Wednesday 11 January 2012

The Myth of Social Equality

Cruel Envy

It's an old saw, but with all the nonsense swirling about calling for equality and the terrible evils of inequality, it's worth repeating.  What would happen if we introduced egalitarianism into sport?

The analogy is re-presented by Martin Robinson in the NZ Herald.  Yes, it has been said before, but worth repeating, especially because the champions of egalitarianism are lifting their lusty voice everywhere.
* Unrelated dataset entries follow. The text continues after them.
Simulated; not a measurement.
{"formula": "CaGeIrO6", "space_group": "P-31c", "property": "relaxed structure and formation energy", "method": {"name": "r²SCAN", "program": "dft", "known_error": "On oxides and halides in our tests, it missed measured formation enthalpies by 0.07 eV per atom and volumes by 1% on average. Its competing phases and elements may have used one too. Put on one zero, their energies agreed within 0.13 meV per atom in nine of ten, but about one magnetic run in fifty ended in another state."}, "notes": ["A learned potential took the relaxation's first steps, and DFT finished it. No distortion of lower symmetry was looked for, except any that an order of spins or orbitals brings, so the crystal may be unstable against one.", "The values with spin–orbit coupling rest on a further run, with no atom moved and the spins started along c. All the others leave it out.", "The hull is built from a list of measured and predicted phases of these elements, in the same method. Most of those were relaxed by a learned potential and then loosely by DFT, which in a few left the potential's cell as it was.", "In our tests the cohesive energies of 22 transition metals missed by 0.4 eV per atom on average, and a compound carries its elements' errors in proportion.", "Our list of phases has no other structure of this formula, so none was compared.", "Its gap is called direct or indirect in the zone of the magnetic cell, which is twice as large as the crystal's primitive cell and folds its bands.", "The magnetic orders were compared without spin–orbit coupling, which is strong on Ir, and can change which is lowest.", "r²SCAN can choose the wrong magnetic order, or give one to a crystal that really has none."], "caution": "Some of these results are doubtful; see the notes after them.", "values": {"formation_energy_eV_per_atom": -1.717, "energy_above_hull_meV_per_atom": 12, "cohesive_energy_eV_per_atom": 5.06, "band_gap_eV": 0.53, "gap_is_direct": false, "least_direct_gap_eV": 0.68, "density_g_per_cm3": 6.0, "volume_Å3_per_atom": 12.33, "magnetic_order": "antiferromagnetic", "net_moment_μB_per_formula_unit": 0.0, "formation_energy_with_spin_orbit_eV_per_atom": -1.726, "band_gap_with_spin_orbit_eV": 0.52, "dimensions_of_bonding": 3, "is_polar": false, "nearest_neighbours_Å": {"Ge–O": 1.9, "Ir–O": 1.93, "Ca–O": 2.37}, "neighbours": {"Ca": "6 O at 2.37 Å [CaO₆ octahedron, angles 86 to 94°]", "Ge": "6 O at 1.90 Å [GeO₆ octahedron, angles 81 to 94°]", "Ir": "6 O at 1.93 Å [IrO₆ octahedron, angles 80 to 94°]", "O": "1 Ge at 1.90 Å, 1 Ir at 1.93 Å (Ge–O–Ir 99°) and 1 Ca at 2.37 Å"}, "shortest_distances_of_other_pairs_Å": {"Ge–Ir": 2.92, "Ca–Ge": 3.85, "Ca–Ir": 3.85}, "lowest_mixture_of_other_formulas": [{"formula": "CaGeO3", "space_group": "I4_1/a", "share_of_atoms": 0.556, "formation_energy_eV_per_atom": -2.536, "structure_is_from": "the Materials Project"}, {"formula": "IrO2", "space_group": "P4_2/mnm", "share_of_atoms": 0.333, "formation_energy_eV_per_atom": -0.949, "structure_is_from": "the Materials Project"}, {"formula": "O2", "space_group": "C2/m", "share_of_atoms": 0.111, "formation_energy_eV_per_atom": -0.028, "structure_is_from": "the Materials Project"}], "energy_above_that_mixture_meV_per_atom": 12}, "structure": {"cell": {"a": 5.053, "c": 10.042}, "sites": [["Ca", "2b", 0, 0, 0], ["Ge", "2c", "1/3", "2/3", 0.25], ["Ir", "2d", "2/3", "1/3", 0.25], ["O", "12i", 0.0046, 0.3711, 0.1462]], "relaxed_in": "r²SCAN", "before_relaxation": {"source": "a calculated one from the Alexandria database", "space_group": "P-31c", "cell": {"a": 5.126, "c": 10.144}, "sites": [["Ca", "2b", 0, 0, 0], ["Ge", "2c", "1/3", "2/3", 0.25], ["Ir", "2d", "2/3", "1/3", 0.25], ["O", "12i", 0.0042, 0.3713, 0.1454]]}}, "notes_on_the_results": {"notes": ["Through its 6 O, Ca shares corners with 6 Ge and 6 Ir. Through its 6 O, Ge shares edges with 3 Ir, and corners with 6 Ca. Through its 6 O, Ir shares edges with 3 Ge, and corners with 6 Ca.", "The formation energy is relative to fcc Ca, diamond Ge, fcc Ir and O₂ molecules.", "The magnetic order is undecided, since the states that were compared may fill their orbitals differently.", "Without a U, the gap in r²SCAN of a compound with moments on an open d shell can be several times too narrow."]}, "run_times": {"relaxation_and_ground_state": ["The learned potential PET-MAD, first guess at the structure, which DFT may not use (18 atoms): 13 s on 4 vCPUs (AMD EPYC).", "r²SCAN single point, 4 runs (18 atoms): from 12 s (48 k-points, spin-polarised) to 29 s (150 k-points, spin-polarised, light settings) on 4 vCPUs (AMD EPYC), summing to 74 s.", "r²SCAN single point, 8 runs (spin-polarised): from 9 s (18 atoms, 192 k-points, light settings) to 31 s (36 atoms, 96 k-points, light settings) on 16 vCPUs (AMD EPYC), summing to 2.9 min.", "r²SCAN relaxation, 2 runs (spin-polarised, 5 steps): 22 s (18 atoms, 256 k-points) and 25 s (36 atoms, 54 k-points) on 16 vCPUs (AMD EPYC).", "r²SCAN single point with band energies, 5 runs (36 atoms, spin-polarised): from 26 s (90 k-points, bands at 20 k-points) to 96 s (90 k-points, bands at 122 k-points) on 16 vCPUs (AMD EPYC), summing to 3.8 min.", "r²SCAN+SOC single point with band energies (36 atoms, 36 k-points, bands at 14 k-points): 5.0 min on 16 vCPUs (AMD EPYC).", "Together these used 3.4 vCPU-hours."]}}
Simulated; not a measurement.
{"formula": "ZrW2B4", "space_group": "Immm", "property": "optical response and colour of a metal", "method": {"name": "r²SCAN", "program": "dft", "known_error": "In our tests on 21 metals, its reflectance near 633 nm missed the measured one by 4 percentage points in the median, but by 19 to 28 in copper, TiN and AuAl₂, and in an earlier test by 38 in VN."}, "notes": ["The spectrum is that of independent particles, without local fields or spin–orbit coupling. The free electrons' damping isn't calculated, but taken as 0.1 eV. The transitions between bands are smeared by 0.1 eV, and their lifetimes, which would smooth peaks and dips, are left out.", "A reflectance is a flat surface's at normal incidence, and the colour is that of its mirror reflection in daylight. They and ε are means over polarisations. The film is free-standing and has that mean ε, and the sunlight is AM1.5G. The sphere is far smaller than the wavelength, and a value for a range is a mean over photon energy.", "The lowest plasmon is taken as the first energy at which ε₁ rises through zero with an ε₂ under 2, or under 5 if that zero is sharp. The strongest peak of energy loss can lie far higher. Over 8 eV ε₁ often grazes zero, so the plasmon can be many eV wide, and another zero could have counted. Its energy hasn't been tested against measurement."], "structure": {"cell": {"a": 3.131, "b": 3.297, "c": 13.889}, "sites": [["Zr", "2a", 0, 0, 0], ["W", "4j", 0.5, 0, 0.1883], ["B", "4i", 0, 0, 0.431], ["B", "4j", 0.5, 0, 0.3623]], "relaxed_in": "r²SCAN", "starting_structure": "a calculated one from the Alexandria database"}, "values": {"unscreened_plasma_energy_of_free_electrons_eV": 5.76, "least_unscreened_plasma_energy_over_polarisations_eV": 5.42, "polarisation_of_plasmon_and_onset": "none, as they are those of the mean ε", "lowest_plasmon_eV": 23.71, "interband_onset_eV": null, "reflectance_percent": {"450 nm": 53, "550 nm": 58, "633 nm": 55, "650 nm": 56}, "permittivity_at_633_nm": {"ε1": 0.02, "ε2": 21}, "interband_ε2": {"0.5 eV": 63, "0.75 eV": 51, "1 eV": 45, "1.25 eV": 34, "1.5 eV": 27, "2 eV": 21, "3 eV": 14, "5 eV": 12}, "colour_CIELAB": {"L*": 80, "a*": -3, "b*": 3, "C*": 5}, "sunlight_absorbed_by_an_opaque_piece_percent": 37, "daylight_through_a_10_nm_film_percent": 19, "width_of_hyperbolic_range_eV": 0.0, "absorption_of_a_small_sphere_in_water_um2_per_um3": {"400 to 700 nm": 14, "700 to 1350 nm": 4.5}, "mean_interband_ε2_from_800_to_2500_nm": 43}, "ground_state": {"method": "r²SCAN", "program": "dft", "energy_above_hull_meV_per_atom": 55, "magnetic_order": "none"}, "notes_on_the_results": {"notes": ["The free electrons' plasma energy is 5.76 eV (5.8 along a, 6.0 along b and 5.4 along c). The mean ε₁ first rises through zero at 1.96 eV, but with an ε₂ of 21 that is too damped to count as a plasmon. The lowest zero that is sharp, or has little loss, is the plasmon at 23.71 eV.", "The mean ε₂ of the transitions between bands is already over 1 at 0.3 eV, the lowest energy that is looked at, so no onset is given. A clear window, in which it stays under 1 just above the plasmon, is looked for only where the plasmon lies under 5 eV.", "At 633 nm, by axis, ε is 2.1 + 22i along a, 2.4 + 23i along b and −4.4 + 19i along c. Depending on the polarisation, it reflects 53% along a, 54% along b and 58% along c, a contrast of 4 points by the unrounded values.", "The absorption of a small sphere of it in water has no strong, clear peak between 0.5 and 5 eV, but rises to 37 μm² per μm³ by 5 eV. The sphere's plasmon needs ε₁ near −3.5 and a small ε₂.", "From 6.83 eV to 8 eV, the highest that is looked at, ε₁ is negative for one polarisation and positive for another, and that is the widest of several such stretches. But to count as hyperbolic it has to be larger in size than ε₂ in both, and no such range is 0.05 eV wide. Within that stretch it comes nearest at 7.24 eV, where ε is 1.3 + 8.1i along a, −1.2 + 7.6i along b and 0.85 + 7.3i along c."]}, "run_times": {"this_property": ["r²SCAN single point with independent-particle optics (7 atoms, 784 k-points, 392-point k-mesh for the optics, 68 bands, k·p interpolation between the k-points): 56 s on 4 vCPUs (AMD EPYC)."]}}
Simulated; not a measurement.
{"formula": "CaAl4S7", "space_group": "Pmn2_1", "property": "point defect", "of": {"defect": "Mg on Al's site", "site": ["Al", "4b", 0.2493, 0.8352, 0.7341]}, "method": {"name": "HSE06 supercell at one k-point, with the atoms held where r²SCAN left them after a search in PBEsol, and corrected for its size", "program": "VASP 6.6.1, with our DFT code for the band gap and the permittivities, and pydefect 0.10.1 for the correction", "known_error": "Only two deep acceptors' levels were checked, which were 0.06 and 0.13 eV deeper than measured; it binds localised holes less deeply than our study in r²SCAN, by up to 2 eV in the widest gaps."}, "notes": ["Charges from +1 to −1 were calculated, in a supercell of 96 atoms whose images lie 12.5 Å apart. There, at one mean-value k-point, away from Γ, VASP relaxed eleven defect structures with PBEsol, and then, with r²SCAN, the best at each charge that the defect held. A relaxation stops, often at its first step in the second functional, once it is predicted to gain under 4 meV more in the first or 8 meV in the second, and that gain is counted. One that runs out of steps may have up to 50 meV left. The size correction (after Kumagai and Oba) uses a static permittivity of 6.9 to 8.2 by axis. Of two sites it is on the one that is lowest at a charge of −1, by 0.25 eV in PBEsol. Its other charges were started only there, and on another site its levels may differ.", "This Mg has no valence electron left to give once the defect's charge is −1, so at +1 the further holes are on the host's atoms. Only the nearest neighbours are listed, so longer bonds may be left out.", "The remaining notes are on the crystal's structure and ground state.", "The gap in r²SCAN is typically 20 to 30% too narrow, by our tests."], "caution": "Some of these results are doubtful; see the notes after them.", "values": {"host_band_gap_eV": 4.52, "stable_charges": [1, -1], "further_charges_may_be_stable": true, "transition_levels": [{"charges": "+1/-1", "above_valence_band_eV": 0.83, "below_conduction_band_eV": 3.69}]}, "structure": {"cell": {"a": 15.119, "b": 6.263, "c": 6.065}, "sites": [["Ca", "2a", 0, 0.0793, 0], ["Al", "4b", 0.1203, 0.6522, 0.2228], ["Al", "4b", 0.2493, 0.8352, 0.7341], ["S", "2a", 0, 0.812, 0.3603], ["S", "4b", 0.1184, 0.7286, 0.8612], ["S", "4b", 0.1191, 0.3064, 0.3114], ["S", "4b", 0.2448, 0.8176, 0.3543]], "relaxed_in": "r²SCAN", "starting_structure": "a guess, made by putting other elements into another crystal's structure, and relaxing or resizing it with learned potentials"}, "ground_state": {"method": "r²SCAN", "program": "our DFT code", "energy_above_hull_meV_per_atom": 53, "magnetic_order": "none"}, "notes_on_the_results": {"notes": ["VASP then ran HSE06 on four of the defect's structures and on the perfect cell, with the atoms held. Those are the states that were stable in r²SCAN or might become so, and the hybrid hasn't tested any other charge. The valence-band top is the perfect cell's highest level, moved by r²SCAN's step from its k-point to the true top, and the gap of 4.5 eV is HSE06's by our DFT code.", "As the Fermi level rises through the gap, the defect's charge goes from +1 to −1. (+1/−1) lies 0.83 eV above the valence-band top and 3.69 eV below the conduction-band bottom. It takes more than one electron at once, but there the charge 0 lies 0.05 eV higher, so near that a negative U isn't shown.", "Counting from the valence-band top, the study from r²SCAN's energies, in the same gap, has (+1/0) unsettled at 0.28 eV; (0/−1) at 1.29 eV. That study's energy at a charge of 0 isn't plain r²SCAN's, whose self-interaction tends to spread a carrier. The trapped hole's energy is taken from its orbital, as calculated in the same structure without that carrier.", "At a charge of −1, it has 4 S at 2.37 to 2.47 Å, where Al had 4 S at 2.23 to 2.31 Å. At a charge of +1, it has 4 S at 2.29 to 2.71 Å, where Al had 4 S at 2.23 to 2.31 Å, and lies 0.5 Å off the site, and one S atom has moved 1.4 Å off its site, and two S have formed a bond of 2.19 Å.", "With self-interaction taken out, the study in r²SCAN traps a hole 1.29 eV from the valence-band top, at a charge of 0. Methods can differ by half an eV or more on such a carrier, even on one structure.", "HSE06 often makes so wide a gap too narrow, by a few tenths of an eV or, in the widest, by over 2 eV, so levels may lie further from one edge or both than is given, and one just inside the true gap may be missed."]}, "run_times": {"this_property": ["Our DFT code, r²SCAN single point (24 atoms, 18 k-points): 22 s on 4 vCPUs (AMD EPYC).", "Our DFT code, HSE06 single point with band energies (24 atoms, 12 k-points, bands at 5 k-points): 2.7 min on 16 vCPUs (AMD EPYC).", "Our DFT code, r²SCAN single point with band energies (24 atoms, 36 k-points, bands at 4 k-points): 35 s on 4 vCPUs (AMD EPYC).", "Our DFT code, r²SCAN DFPT Γ-point phonons, permittivity and Born charges with their ground state (24 atoms, 18 k-points, further k-points of its own for the field's response): 76 s on 16 vCPUs (AMD EPYC).", "pydefect, finite-size charge corrections, 21 runs: 2 to 5 s each on 4 vCPUs (AMD EPYC), summing to 55 s.", "Its runs, timed or not, include those on the perfect crystal, and the semilocal search for the defect's structures."]}}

Kicking equality myth into touch

By Martin Robinson
Thursday Jan 5, 2012Slashing the All Blacks' pay packets would eventually 
result in a third-rate team. Photo / Rod Burgin

Reports on the distribution of wealth in New Zealand usually reveal increasing inequality. Rugby is a good example of this widespread trend.

New Zealand rugby players come in all ages, shapes and sizes, and both sexes. Players vary greatly as regards their skill levels, commitment and training schedules. Rewards for players are extraordinarily unequal, as most actually pay to play while a very few are paid hundreds of thousands of dollars.

Is this fair or unfair? Should the Labour Party, the Greens or the Occupy Auckland movement campaign for more-equal payment of rugby players? Should the "greedy" All Blacks be forced to hand over some of their colossal income to the more impoverished fellow players? Should the Government intervene to reduce this glaring disparity in rewards?

Reducing the pay of All Blacks and spreading it among the less well rewarded rugby players, even if it is a good idea in theory, poses immense practical problems. Would the All Blacks agree to a significant pay cut? If they did, the team would become a 2nd or 3rd XV of players who were willing to play for the reduced reward. We would never beat the Aussies, and maybe the All Blacks team would disappear. So the equality campaign would have succeeded in narrowing pay differentials, but at the cost of destroying the world's greatest rugby team. . . .

Every family is unequal. Both my brothers are much richer than I am, but I don't envy them or think there is anything unfair about it. I don't regard them as greedier than I am.  I am the poor relation. If I had worked harder, invested more wisely and spent less time on holiday, I would have more money in the bank, but they are the choices I made. I don't regret anything so I'm content with our financial inequality. When I met my brother on holiday on the Gold Coast, I stayed in a motel-cum-backpackers while he stayed in the Sheraton.  Of course, my attitude could be very different. If I was an envious person, I could deplore the "injustice" of inequality, or blame Rogernomics and the capitalist system. Why should my brother drive around in a BMW coupe while I have a Suzuki? Why should he live in a gated community with a pool while I live in a plain two-bedroom unit? Well, he has earned it and I have not. It's as simple as that. . . .

Every week, a thousand Kiwis are heading to Australia. Is this because Australia is a more equal society than New Zealand? Not one person is going for that reason. They are going because Australia offers more opportunity. Successful societies are the ones that provide the most opportunities, not the ones with the most equality of income or wealth.


The way to reduce poverty in New Zealand is to increase exports, improve workers' skills and productivity, create more wealth and jobs, and then raise the minimum wage.  If New Zealand is becoming more unequal, the answer is for us poorer ones to work and save harder and smarter in order to even things up.

* Martin Robinson is a freelance writer living in West Auckland.

Well, actually we have seen it happen--the monumentally stupid idea that everyone should get the same recognition, the same reward because everyone is equal.  In children's sport and primary school prizegivings there are now many egalitarians who practise what they preach.  Every child is rewarded equally so that no-one is "left out". Everyone eventually earns "Best Player of the Day" in the course of the season.  We have watched it.  It is naive, puerile.

It is also immensely damaging to children, because the unspoken sub-text is: "Envy rules and rocks".  Kids learn it very quickly.  It corrodes their souls.